The world is getting more and more complex.
This may appear chaotic, or at least in danger to descend into chaos. A reaction may be an endeavor to avoid chaos by imposing order.
Black or white.
Or some shade of grey: to avoid chaotic blackness, insert orderly whiteness and shake it. This way, at least, we have a compromise, a semblance of order. If things become black again, we’ll insert some white again to balance it. But is this head-on the best way to handle chaos?
Is it not a leader’s responsibility to look further?
Volatile. Uncertain. Complex. Ambiguous. (VUCA)
This concept has been used by many to denote the chaos against which we need to defend ourselves. This defense should lead us back to order. So it is said that our leaders should build this defense ― sometimes as a wall, sometimes even more aggressively. If chaos comes from outside, somewhere, then we may need a preventive strike to thwart it and preserve or restore order. After a nine-eleven event, an axis of evil needs to be discerned and, well, ‘managed.’

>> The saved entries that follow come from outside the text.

Learned estimates of DFT results.

When ZrAl$_3$ (zirconium trialuminide) (space group Cmcm, No. 63) is calculated with ML-r2SCAN, the interband ε$_2$ at 1.25 eV is 26.5. We ran ML-r2SCAN on Ti$_6$CuGa (space group P4/mmm, No. 123) and found that its interband ε$_2$ at 1.25 eV is 37.8. We ran ML-r2SCAN on CaZn2Pd4Rh (space group P2/c) and found that its interband ε$_2$ at 1.25 eV is 32.7. When Mg$_{10}$Zr$_3$Tc$_2$Ag$_{12}$Ir$_3$ (space group R$\bar{3}$m, No. 166) is calculated with ML-r2SCAN, the interband ε$_2$ at 1.25 eV is 34.6. When YCo$_2$B$_2$C (space group I4/mmm, No. 139) is calculated with ML-r2SCAN, the interband ε$_2$ at 1.25 eV is 32.3. When Ca$_2$Sc$_{12}$P$_7$ (space group P$\bar{6}$, No. 174) is calculated with ML-r2SCAN, the interband ε$_2$ at 1.25 eV is 22.3. When LaReGa (space group Pnma) is calculated with ML-r2SCAN, the interband ε$_2$ at 1.25 eV is 28.1. When Sr$_2$Pt$_4$AgAl$_3$ (space group P$\bar{4}$m2, No. 115) is calculated with ML-r2SCAN, the interband ε$_2$ at 1.25 eV is 26.1. We ran ML-r2SCAN on Fe$_2$Co$_5$Al (space group Pbam, No. 55) and found that its interband ε$_2$ at 1.25 eV is 29.3. We ran ML-r2SCAN on HfAuSn$_2$ (space group P4/mmm, No. 123) and found that its interband ε$_2$ at 1.25 eV is 34.0. When NbMgNiPt (space group Pmmm, No. 47) is calculated with ML-r2SCAN, the interband ε$_2$ at 1.25 eV is 35.8. We ran ML-r2SCAN on LaTiAsO2 (space group Cmcm) and found that its interband ε$_2$ at 1.25 eV is 7.3. When Sr2Pd12Sb7 (space group P-3) is calculated with ML-r2SCAN, the interband ε$_2$ at 1.25 eV is 25.6. When LaAgBa$_2$ (space group Cmcm, No. 63) is calculated with ML-r2SCAN, the interband ε$_2$ at 1.25 eV is 24.1. When Sc$_8$Zr$_4$In (space group C2/m, No. 12) is calculated with ML-r2SCAN, the interband ε$_2$ at 1.25 eV is 31.5. We ran ML-r2SCAN+rVV10 on CsUTiTe$_5$ (space group Pmma, No. 51) and found that its interband ε$_2$ at 1.25 eV is 9.5. When Ni$_2$NbGe (space group P4/mmm, No. 123) is calculated with ML-r2SCAN, the interband ε$_2$ at 1.25 eV is 27.9. We ran ML-r2SCAN on Sc$_5$Ga$_3$ (space group P6$_3$/mcm, No. 193) and found that its interband ε$_2$ at 1.25 eV is 28.8. We ran ML-r2SCAN on Zr$_3$Sc$_3$Al$_6$NiPdPt$_{10}$ (space group I4/mmm, No. 139) and found that its interband ε$_2$ at 1.25 eV is 26.0. We ran ML-r2SCAN on Rh$_4$Zn$_3$Ti (space group I4/mmm, No. 139) and found that its interband ε$_2$ at 1.25 eV is 21.6. We ran ML-r2SCAN on HfNb3Cd2Cu4Rh6 (space group Amm2) and found that its interband ε$_2$ at 1.25 eV is 34.0. When Ca3Mg6Al10Ga8Pd2 (space group Immm) is calculated with ML-r2SCAN, the interband ε$_2$ at 1.25 eV is 39.4. When Ta$_3$Sn$_6$MoSeS$_3$ (space group Fdd2, No. 43) is calculated with ML-r2SCAN+rVV10, the interband ε$_2$ at 1.25 eV is 22.9. We ran ML-r2SCAN on Ca$_2$AlZn$_3$ (space group P6$_3$/mmc, No. 194) and found that its interband ε$_2$ at 1.25 eV is 33.7. When Zr$_2$ZnCu (space group P4/mmm, No. 123) is calculated with ML-r2SCAN, the interband ε$_2$ at 1.25 eV is 25.7. When Sr2PbTe6 (space group P-3m1) is calculated with ML-r2SCAN, the interband ε$_2$ at 1.25 eV is 11.3. We ran ML-r2SCAN on Li$_3$CaAl$_2$Ge$_2$ (space group P4/m, No. 83) and found that its interband ε$_2$ at 1.25 eV is 15.6. We ran ML-r2SCAN on CaNi$_6$Rh$_{12}$ (space group R$\bar{3}$m, No. 166) and found that its interband ε$_2$ at 1.25 eV is 52.8. We ran ML-r2SCAN on AlPd$_2$Zn$_3$ (space group C2/m, No. 12) and found that its interband ε$_2$ at 1.25 eV is 23.9. We ran ML-r2SCAN on Ti$_2$WGa$_2$ (space group P4/mbm, No. 127) and found that its interband ε$_2$ at 1.25 eV is 21.5. When Nb$_4$RhPt$_3$ (space group P4/mmm, No. 123) is calculated with ML-r2SCAN, the interband ε$_2$ at 1.25 eV is 34.4. We ran ML-r2SCAN on BiRhZnSn (space group Cm, No. 8) and found that its interband ε$_2$ at 1.25 eV is 29.8.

Learned estimates of DFT results for real and hypothetical materials

ML-DFT (r2SCAN) predicts that Al<sub>3</sub>Ni<sub>7</sub>Sn<sub>9</sub> in P6<sub>3</sub>/mmc has a max. atomic moment of 0.233 μB.

ML-r²SCAN+U+rVV10 predicts that O<sub>6</sub>OsTe<sub>2</sub> in P4<sub>2</sub>/mnm has a max. atomic moment of 0.97 μB.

- Sr₃Pd₄Zn₂ (C2/m, monoclinic): ML-DFT (r2SCAN) interband ε2 (1 eV) 20.1
- Ca₂Fe₄SnAs₃ (P4̄m2, tetragonal): ML-DFT (r2SCAN) interband ε2 (1 eV) 23.9
- Ti₁₀MnZnFe₈ (Cc, monoclinic): ML-DFT (r2SCAN) interband ε2 (1 eV) 28.3
- Mg₂ZnSc (P4/mmm, tetragonal): ML-DFT (r2SCAN) interband ε2 (1 eV) 30.8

Output of a DFT surrogate for real and hypothetical materials (not calculations):

MgCd2Se2S in Cmc21, #36, Al_{Mg} defect, under the most favorable growth conditions for the defect by ML-r2SCAN+rVV10 with HSE06 band edges (remark: further charges may be stable) -> formation energy with Fermi level in mid gap -0.61 eV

Terrorism is black to the core and needs to be culled out.
We push the blackness away and stay comfortably white.
But blackness seems to have the bad habit of returning.
Therefore, we need to put more money into defense, into the army, keeping us safe by strength ― and money, of course. It is the strength of money. Great, no?
Maybe today (2021) is a great day to take a broader view of chaos. I could also say: a deeper view into chaos. Sure, chaos is chaos. But in pertinent cases, the outside may be quite different from the inside. It may be a question of opening up the chaos before shooting.
In my view, this is a leader’s responsibility.
Much ‘chaos’ is complexity.
Please take note: that doesn’t make it less dangerous! However, avoiding the danger may need a different take. A hero is required in order to look the danger straight into the eyes. Eventually, the real threat may reside in the equivocation of complexity as being chaotic.
Today is the day not to put white as the weapon against black, but to open blackness and look inside. There may be complexity. There may be simplicity. There may be both: one being the other. [see: “Complexity of Complexity“]
Today is the day to look at black and see that what one is looking at may be worthwhile. In many cases, only the cloak is black. Yes, even a terrorist is a human being. That does not make his terrorism less vile. Looking at it this way makes it more understandable, thus, preventable.
Not looking further than black may blacken everything.
Opening chaos may reveal the most meaningful patterns.
Discerning this is definitely a leader’s responsibility, as is communicating about it and making sure it lives in society, big or small.
It may prevent the next war.
It may be the start of many interesting sociocultural developments.
It may prevent the use of ever more petty rules to contain chaos that isn’t even there in reality, but only in the perception of those who cannot appreciate complexity, therefore, humanity. Since this doesn’t work, the result may be ever more rules.
An Open Leader’s job is never finished.